Start of EXCERPTED PASSAGE
This phrase should not be read out of context. Quadrini warns against
controversial argumentation that steps over the line of permissibility. Sometimes
a good, admissible summary of what took place below can contain explanations.
But an affidavit is not supposed to be a memorandum of fact and law.
[38]
In Bernard, this Court emphasized the
primary rationale behind allowing an affidavit filed on judicial review to
provide background information: it is to assist “this
Court’s task of reviewing the administrative decision (i.e., this
Court’s task of applying rule of law standards) by identifying, summarizing and
highlighting the evidence most relevant to that task” without offering
fresh evidence going to the merits of the matter before the administrative decision-maker
(at para. 23). This “respects the differing roles of
the administrative decision-maker and the reviewing court, the roles of
merits-decider and reviewer, respectively, and in so doing respects the
separation of powers” (at para. 23). Again, the background information
is merely for orienting the reviewing court, not to provide evidence as to what
took place before the administrative decision-maker: the record before that
decision-maker is the evidence of what took place.
[39]
As many of the foregoing authorities note, it is
very helpful to the reviewing court for it to receive background information and
summaries in affidavits where the matter being reviewed is complex. In Gitxaala
Nation v. Canada, 2016 FCA 187—the review of decisions pertaining to the
Northern Gateway project—the background information in affidavits was extremely
useful to the reviewing court. It was not left to grapple with hundreds of
thousands of documents filed before it without a guide. It would not surprise
me to learn that the number of documents in this consolidated proceeding is
similar, if not more.
End of EXCERPTED PASSAGE
▶ _AIM OF THE TASK_
Answer these questions from the passage on background information in affidavits.
1. What does Quadrini warn against?
2. According to Bernard, whose differing roles are respected?
3. Which project did the decisions reviewed in Gitxaala Nation v. Canada concern?
Start of SUPPLIED INFORMATION
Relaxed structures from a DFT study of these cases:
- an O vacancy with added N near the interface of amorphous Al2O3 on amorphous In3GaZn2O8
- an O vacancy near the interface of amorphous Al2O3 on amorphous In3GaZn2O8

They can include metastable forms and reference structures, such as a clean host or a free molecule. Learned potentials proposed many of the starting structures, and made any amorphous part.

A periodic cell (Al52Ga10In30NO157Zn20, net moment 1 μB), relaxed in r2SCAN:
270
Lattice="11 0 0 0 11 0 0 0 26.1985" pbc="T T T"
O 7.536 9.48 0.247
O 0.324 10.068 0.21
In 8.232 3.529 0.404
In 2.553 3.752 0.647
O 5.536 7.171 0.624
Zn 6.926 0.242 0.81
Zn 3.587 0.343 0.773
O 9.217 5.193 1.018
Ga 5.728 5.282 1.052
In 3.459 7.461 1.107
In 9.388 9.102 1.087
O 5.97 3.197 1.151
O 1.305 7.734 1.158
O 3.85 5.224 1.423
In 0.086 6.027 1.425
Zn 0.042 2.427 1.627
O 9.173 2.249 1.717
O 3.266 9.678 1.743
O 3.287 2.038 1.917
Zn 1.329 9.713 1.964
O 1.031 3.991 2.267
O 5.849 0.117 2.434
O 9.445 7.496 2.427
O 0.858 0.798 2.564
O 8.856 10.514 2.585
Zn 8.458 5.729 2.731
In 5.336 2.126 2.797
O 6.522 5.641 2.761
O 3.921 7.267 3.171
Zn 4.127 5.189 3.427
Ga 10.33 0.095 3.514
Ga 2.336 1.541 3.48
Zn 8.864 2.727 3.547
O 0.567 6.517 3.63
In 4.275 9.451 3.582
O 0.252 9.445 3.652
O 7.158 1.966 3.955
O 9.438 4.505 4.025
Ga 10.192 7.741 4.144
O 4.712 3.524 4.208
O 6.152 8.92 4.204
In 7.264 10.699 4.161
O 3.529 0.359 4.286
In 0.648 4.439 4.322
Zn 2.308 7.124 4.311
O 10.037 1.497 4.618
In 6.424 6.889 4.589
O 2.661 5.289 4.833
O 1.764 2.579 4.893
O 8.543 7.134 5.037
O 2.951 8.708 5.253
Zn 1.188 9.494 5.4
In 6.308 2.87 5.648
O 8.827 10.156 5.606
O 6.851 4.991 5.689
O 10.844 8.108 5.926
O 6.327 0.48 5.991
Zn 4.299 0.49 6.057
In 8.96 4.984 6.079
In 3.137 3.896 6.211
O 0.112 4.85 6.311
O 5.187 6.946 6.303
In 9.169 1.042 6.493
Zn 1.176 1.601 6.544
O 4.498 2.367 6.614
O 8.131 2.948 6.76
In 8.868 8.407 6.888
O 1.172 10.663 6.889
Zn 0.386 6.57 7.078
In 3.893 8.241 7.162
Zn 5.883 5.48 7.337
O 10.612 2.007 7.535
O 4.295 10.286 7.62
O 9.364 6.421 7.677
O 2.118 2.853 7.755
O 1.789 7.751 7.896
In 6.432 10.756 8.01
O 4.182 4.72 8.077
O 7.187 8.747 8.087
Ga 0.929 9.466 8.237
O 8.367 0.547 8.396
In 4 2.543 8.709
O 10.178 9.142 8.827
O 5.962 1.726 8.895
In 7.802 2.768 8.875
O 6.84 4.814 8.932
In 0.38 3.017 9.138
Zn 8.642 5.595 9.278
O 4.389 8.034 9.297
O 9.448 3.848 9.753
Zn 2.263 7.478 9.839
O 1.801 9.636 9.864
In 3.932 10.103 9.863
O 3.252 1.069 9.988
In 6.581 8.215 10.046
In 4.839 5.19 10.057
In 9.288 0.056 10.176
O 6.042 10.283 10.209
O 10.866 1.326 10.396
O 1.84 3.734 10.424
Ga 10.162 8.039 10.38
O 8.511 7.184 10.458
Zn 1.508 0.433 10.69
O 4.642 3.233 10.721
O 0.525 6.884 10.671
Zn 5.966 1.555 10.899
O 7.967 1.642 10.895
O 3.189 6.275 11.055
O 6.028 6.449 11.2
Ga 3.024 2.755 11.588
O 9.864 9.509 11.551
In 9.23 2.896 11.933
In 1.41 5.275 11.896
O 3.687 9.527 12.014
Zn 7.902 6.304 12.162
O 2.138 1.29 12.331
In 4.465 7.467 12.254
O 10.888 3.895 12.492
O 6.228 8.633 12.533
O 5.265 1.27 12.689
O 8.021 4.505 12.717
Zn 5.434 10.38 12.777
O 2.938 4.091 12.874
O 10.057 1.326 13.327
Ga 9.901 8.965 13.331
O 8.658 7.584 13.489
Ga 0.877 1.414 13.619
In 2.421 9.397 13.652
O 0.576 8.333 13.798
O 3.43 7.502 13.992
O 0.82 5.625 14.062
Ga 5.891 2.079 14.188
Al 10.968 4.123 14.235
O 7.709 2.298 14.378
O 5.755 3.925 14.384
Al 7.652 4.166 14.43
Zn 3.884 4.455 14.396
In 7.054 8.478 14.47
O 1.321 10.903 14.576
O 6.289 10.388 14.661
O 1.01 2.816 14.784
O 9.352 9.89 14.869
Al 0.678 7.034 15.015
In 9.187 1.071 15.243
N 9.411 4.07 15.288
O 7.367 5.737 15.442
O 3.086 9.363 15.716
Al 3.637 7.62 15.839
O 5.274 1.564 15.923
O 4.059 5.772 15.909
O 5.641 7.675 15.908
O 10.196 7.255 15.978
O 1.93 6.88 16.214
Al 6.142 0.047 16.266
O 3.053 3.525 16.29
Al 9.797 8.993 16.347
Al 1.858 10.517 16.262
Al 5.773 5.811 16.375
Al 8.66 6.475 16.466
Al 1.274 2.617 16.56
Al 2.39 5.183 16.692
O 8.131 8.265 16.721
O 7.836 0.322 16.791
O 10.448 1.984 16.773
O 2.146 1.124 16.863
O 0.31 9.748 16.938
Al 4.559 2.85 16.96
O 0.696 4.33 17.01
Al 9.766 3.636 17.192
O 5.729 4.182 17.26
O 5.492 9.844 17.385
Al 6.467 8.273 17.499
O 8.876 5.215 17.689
End of SUPPLIED INFORMATION
Start of SUPPLIED INFORMATION
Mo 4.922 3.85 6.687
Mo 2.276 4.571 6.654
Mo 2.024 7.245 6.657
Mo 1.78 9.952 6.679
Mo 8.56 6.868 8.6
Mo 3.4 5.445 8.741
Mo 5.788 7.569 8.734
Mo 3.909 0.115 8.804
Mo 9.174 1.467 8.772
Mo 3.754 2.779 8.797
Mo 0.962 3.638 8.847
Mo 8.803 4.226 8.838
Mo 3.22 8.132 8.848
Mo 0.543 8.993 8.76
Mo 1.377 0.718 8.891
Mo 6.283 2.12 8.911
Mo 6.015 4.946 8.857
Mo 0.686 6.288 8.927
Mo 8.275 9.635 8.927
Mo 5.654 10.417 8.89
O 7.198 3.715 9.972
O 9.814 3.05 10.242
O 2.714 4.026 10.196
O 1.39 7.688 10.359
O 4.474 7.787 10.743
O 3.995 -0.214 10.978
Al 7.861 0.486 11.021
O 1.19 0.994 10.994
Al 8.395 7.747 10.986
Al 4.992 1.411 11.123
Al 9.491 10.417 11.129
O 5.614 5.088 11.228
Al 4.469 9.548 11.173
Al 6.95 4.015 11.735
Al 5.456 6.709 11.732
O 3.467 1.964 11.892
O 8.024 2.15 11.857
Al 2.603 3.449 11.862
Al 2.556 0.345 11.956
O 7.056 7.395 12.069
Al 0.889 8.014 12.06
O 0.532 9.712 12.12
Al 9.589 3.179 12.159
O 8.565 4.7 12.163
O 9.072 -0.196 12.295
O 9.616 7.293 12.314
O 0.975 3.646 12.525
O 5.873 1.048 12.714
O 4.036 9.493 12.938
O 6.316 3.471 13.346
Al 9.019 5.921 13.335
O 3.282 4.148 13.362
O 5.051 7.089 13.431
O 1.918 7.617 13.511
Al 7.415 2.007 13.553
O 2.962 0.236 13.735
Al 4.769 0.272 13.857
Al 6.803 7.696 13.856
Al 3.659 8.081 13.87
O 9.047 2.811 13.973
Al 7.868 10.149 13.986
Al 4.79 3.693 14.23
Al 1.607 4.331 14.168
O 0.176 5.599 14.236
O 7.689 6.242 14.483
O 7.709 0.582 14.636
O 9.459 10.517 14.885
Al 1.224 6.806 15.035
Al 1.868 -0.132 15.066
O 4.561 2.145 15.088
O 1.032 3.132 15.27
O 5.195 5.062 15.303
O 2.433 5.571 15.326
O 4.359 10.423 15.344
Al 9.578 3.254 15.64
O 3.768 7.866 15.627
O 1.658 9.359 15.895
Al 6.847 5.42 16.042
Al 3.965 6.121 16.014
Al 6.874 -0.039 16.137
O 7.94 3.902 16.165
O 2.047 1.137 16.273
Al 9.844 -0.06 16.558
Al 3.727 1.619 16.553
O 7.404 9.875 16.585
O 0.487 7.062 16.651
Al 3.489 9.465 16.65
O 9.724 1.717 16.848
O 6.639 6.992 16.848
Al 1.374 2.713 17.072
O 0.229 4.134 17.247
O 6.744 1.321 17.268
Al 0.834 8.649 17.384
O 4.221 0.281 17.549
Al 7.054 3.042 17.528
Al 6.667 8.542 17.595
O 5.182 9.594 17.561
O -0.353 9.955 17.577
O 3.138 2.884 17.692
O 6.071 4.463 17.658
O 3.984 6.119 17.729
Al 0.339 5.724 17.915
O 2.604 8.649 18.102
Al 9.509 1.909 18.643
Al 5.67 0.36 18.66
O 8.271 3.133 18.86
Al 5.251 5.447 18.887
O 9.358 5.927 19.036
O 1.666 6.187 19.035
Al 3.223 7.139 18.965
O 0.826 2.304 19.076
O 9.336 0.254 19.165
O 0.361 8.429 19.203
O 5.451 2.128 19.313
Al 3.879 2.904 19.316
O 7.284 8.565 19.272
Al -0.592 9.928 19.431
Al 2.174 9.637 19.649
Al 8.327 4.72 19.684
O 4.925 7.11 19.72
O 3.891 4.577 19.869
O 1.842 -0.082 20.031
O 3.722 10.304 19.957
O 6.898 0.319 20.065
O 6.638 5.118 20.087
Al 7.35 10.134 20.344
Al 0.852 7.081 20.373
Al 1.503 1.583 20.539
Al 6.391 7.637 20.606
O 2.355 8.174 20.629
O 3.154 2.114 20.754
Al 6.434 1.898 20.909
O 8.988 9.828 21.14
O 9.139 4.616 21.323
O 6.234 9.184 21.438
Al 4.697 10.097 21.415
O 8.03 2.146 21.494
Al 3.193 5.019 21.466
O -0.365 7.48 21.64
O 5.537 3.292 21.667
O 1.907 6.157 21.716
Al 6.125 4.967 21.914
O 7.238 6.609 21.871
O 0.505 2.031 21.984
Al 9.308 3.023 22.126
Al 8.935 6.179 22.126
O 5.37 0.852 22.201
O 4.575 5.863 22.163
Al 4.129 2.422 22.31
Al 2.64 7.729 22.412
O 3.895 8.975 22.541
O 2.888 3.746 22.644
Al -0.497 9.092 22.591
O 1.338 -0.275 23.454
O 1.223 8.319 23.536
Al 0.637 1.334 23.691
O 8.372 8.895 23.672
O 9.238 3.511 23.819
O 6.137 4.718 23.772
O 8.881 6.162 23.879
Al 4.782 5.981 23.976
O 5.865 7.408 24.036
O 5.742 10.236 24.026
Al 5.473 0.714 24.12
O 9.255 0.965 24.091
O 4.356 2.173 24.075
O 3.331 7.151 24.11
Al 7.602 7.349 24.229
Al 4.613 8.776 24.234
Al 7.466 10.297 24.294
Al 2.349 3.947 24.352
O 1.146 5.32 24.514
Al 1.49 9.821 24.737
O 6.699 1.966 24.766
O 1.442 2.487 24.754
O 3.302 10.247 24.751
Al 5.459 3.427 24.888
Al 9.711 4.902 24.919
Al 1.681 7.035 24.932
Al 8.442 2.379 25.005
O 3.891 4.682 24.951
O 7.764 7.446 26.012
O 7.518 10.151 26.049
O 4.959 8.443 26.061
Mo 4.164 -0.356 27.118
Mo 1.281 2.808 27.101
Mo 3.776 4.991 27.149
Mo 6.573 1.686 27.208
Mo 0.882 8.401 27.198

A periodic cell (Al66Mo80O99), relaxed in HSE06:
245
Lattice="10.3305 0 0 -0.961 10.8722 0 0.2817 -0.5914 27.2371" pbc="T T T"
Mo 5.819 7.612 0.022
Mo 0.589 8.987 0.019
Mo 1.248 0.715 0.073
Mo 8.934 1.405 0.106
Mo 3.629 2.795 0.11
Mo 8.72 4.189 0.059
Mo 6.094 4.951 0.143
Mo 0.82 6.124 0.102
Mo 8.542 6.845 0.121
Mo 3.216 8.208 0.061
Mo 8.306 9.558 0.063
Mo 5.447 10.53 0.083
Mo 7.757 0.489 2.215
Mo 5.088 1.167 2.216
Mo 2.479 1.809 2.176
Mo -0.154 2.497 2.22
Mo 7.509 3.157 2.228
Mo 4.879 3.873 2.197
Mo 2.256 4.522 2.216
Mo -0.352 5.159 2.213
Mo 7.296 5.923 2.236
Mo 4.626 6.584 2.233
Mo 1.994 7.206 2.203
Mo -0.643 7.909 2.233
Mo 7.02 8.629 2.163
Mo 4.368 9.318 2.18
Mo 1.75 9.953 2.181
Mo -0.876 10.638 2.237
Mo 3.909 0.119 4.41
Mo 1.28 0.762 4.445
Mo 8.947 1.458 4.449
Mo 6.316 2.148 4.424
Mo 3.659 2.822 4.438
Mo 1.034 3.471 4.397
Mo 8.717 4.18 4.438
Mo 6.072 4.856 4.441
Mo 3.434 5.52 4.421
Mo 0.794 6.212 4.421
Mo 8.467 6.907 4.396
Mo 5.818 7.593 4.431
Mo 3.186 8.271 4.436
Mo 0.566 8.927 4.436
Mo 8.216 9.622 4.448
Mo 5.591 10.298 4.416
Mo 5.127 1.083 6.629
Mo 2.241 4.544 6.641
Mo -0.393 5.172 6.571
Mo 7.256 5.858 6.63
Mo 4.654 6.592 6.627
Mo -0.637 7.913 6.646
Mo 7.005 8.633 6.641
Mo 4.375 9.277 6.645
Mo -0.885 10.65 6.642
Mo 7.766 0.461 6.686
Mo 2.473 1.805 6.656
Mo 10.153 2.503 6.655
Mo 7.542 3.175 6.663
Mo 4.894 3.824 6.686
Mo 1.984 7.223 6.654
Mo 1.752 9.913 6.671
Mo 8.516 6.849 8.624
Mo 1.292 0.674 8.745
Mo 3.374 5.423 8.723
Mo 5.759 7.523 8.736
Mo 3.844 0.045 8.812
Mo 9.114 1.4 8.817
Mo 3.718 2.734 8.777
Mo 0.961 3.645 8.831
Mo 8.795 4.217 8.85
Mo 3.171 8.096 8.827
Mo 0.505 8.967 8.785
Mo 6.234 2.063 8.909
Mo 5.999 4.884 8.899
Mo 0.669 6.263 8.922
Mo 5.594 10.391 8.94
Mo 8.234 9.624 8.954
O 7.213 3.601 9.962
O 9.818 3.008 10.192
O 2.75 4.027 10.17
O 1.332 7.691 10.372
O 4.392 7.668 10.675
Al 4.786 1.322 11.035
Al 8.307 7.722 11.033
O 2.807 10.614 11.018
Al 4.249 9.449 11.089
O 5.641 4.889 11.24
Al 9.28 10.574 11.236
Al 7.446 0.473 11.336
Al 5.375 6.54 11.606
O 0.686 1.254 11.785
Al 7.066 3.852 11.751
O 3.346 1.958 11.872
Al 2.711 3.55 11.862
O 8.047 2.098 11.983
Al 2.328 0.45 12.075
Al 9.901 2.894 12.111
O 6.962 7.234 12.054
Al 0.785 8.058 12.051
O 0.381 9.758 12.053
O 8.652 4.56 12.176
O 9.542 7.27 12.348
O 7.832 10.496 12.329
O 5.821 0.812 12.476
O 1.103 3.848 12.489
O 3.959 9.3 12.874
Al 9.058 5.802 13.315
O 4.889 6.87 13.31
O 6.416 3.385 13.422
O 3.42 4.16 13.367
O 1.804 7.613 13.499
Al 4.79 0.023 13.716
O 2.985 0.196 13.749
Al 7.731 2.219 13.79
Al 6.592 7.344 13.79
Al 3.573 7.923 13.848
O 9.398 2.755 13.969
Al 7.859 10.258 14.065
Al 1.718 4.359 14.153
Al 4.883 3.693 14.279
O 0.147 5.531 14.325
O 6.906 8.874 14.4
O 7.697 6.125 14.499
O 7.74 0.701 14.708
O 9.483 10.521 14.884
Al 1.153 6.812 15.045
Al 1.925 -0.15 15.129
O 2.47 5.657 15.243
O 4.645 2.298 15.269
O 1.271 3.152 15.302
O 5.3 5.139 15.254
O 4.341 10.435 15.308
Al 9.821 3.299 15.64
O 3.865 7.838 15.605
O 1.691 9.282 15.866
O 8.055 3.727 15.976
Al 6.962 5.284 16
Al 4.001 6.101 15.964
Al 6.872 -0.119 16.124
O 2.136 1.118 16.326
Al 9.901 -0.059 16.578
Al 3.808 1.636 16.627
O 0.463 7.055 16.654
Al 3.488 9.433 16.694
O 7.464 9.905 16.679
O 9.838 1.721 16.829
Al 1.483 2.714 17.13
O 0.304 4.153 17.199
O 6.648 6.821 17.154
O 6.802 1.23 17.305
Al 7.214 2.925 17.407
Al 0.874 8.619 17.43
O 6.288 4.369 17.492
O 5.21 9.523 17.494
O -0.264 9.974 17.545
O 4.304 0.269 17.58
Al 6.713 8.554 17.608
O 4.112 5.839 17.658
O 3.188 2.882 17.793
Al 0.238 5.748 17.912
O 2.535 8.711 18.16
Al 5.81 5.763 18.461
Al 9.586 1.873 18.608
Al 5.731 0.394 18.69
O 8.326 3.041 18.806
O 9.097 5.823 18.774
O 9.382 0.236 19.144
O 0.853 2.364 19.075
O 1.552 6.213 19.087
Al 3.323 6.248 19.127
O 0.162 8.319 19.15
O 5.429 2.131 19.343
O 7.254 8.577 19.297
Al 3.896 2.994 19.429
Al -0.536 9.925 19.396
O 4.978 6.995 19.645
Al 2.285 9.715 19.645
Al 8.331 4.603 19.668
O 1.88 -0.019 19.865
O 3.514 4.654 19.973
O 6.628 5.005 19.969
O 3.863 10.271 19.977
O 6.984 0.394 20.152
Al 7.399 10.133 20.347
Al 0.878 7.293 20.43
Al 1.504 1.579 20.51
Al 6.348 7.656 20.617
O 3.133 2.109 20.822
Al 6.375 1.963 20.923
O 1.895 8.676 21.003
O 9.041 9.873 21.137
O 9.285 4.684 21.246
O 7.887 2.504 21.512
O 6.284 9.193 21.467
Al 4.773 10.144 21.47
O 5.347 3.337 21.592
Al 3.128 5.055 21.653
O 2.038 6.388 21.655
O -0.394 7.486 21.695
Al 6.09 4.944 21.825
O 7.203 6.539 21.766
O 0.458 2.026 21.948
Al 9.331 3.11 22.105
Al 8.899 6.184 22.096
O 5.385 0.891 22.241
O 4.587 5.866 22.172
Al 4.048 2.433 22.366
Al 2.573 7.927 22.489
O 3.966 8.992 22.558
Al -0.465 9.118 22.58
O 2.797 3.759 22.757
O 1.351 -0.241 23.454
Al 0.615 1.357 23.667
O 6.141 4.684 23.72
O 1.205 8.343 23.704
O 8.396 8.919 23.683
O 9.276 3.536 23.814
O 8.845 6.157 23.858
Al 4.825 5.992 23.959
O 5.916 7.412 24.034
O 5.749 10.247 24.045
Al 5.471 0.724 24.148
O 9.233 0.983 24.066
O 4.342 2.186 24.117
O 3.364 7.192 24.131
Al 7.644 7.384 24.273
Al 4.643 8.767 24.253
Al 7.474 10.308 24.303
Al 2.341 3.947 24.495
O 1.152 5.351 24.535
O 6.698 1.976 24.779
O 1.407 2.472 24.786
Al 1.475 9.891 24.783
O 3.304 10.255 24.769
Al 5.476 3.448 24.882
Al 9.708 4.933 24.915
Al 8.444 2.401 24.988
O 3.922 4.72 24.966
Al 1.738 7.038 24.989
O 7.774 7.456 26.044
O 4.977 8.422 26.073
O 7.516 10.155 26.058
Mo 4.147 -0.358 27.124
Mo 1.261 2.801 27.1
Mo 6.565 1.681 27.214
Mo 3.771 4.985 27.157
End of SUPPLIED INFORMATION
Start of SUPPLIED INFORMATION
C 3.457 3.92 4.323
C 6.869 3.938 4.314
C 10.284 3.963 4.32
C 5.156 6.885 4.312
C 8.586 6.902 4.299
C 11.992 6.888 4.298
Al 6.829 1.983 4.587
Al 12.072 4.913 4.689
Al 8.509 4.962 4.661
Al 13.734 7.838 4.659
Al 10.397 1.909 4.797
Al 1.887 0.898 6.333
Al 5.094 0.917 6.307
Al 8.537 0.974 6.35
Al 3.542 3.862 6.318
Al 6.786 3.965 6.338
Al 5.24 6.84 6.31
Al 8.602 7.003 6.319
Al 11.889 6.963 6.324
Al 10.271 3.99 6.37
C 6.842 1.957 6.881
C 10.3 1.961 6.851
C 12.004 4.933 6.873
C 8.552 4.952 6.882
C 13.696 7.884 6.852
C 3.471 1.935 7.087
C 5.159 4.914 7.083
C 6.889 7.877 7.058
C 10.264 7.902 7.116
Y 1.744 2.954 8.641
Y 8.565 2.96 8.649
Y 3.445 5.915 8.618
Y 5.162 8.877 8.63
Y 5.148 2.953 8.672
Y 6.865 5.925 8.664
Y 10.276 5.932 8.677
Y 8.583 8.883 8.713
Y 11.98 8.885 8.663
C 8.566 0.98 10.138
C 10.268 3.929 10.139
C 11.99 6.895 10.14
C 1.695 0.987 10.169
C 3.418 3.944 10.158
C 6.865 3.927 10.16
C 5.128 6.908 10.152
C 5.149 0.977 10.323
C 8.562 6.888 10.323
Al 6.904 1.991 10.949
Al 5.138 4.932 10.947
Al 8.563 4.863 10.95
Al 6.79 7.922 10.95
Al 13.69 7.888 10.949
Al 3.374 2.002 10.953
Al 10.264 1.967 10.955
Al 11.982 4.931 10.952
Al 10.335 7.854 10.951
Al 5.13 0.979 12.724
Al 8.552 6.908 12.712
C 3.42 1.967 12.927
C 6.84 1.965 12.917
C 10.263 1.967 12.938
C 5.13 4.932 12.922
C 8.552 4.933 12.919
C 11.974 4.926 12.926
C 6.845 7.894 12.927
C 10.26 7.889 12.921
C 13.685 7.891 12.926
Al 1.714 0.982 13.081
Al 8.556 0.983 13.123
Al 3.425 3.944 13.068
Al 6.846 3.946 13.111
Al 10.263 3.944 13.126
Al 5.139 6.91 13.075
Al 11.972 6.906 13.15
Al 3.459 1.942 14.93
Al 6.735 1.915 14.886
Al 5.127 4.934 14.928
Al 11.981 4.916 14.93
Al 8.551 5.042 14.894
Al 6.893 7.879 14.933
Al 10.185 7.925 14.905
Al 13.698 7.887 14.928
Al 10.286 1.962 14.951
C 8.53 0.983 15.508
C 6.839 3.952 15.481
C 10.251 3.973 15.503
End of SUPPLIED INFORMATION
▶ _EXERCISE OUTPUT_
1. Controversial argumentation that steps over the line of permissibility.
2. Those of the administrative decision-maker and the reviewing court.
3. The Northern Gateway project.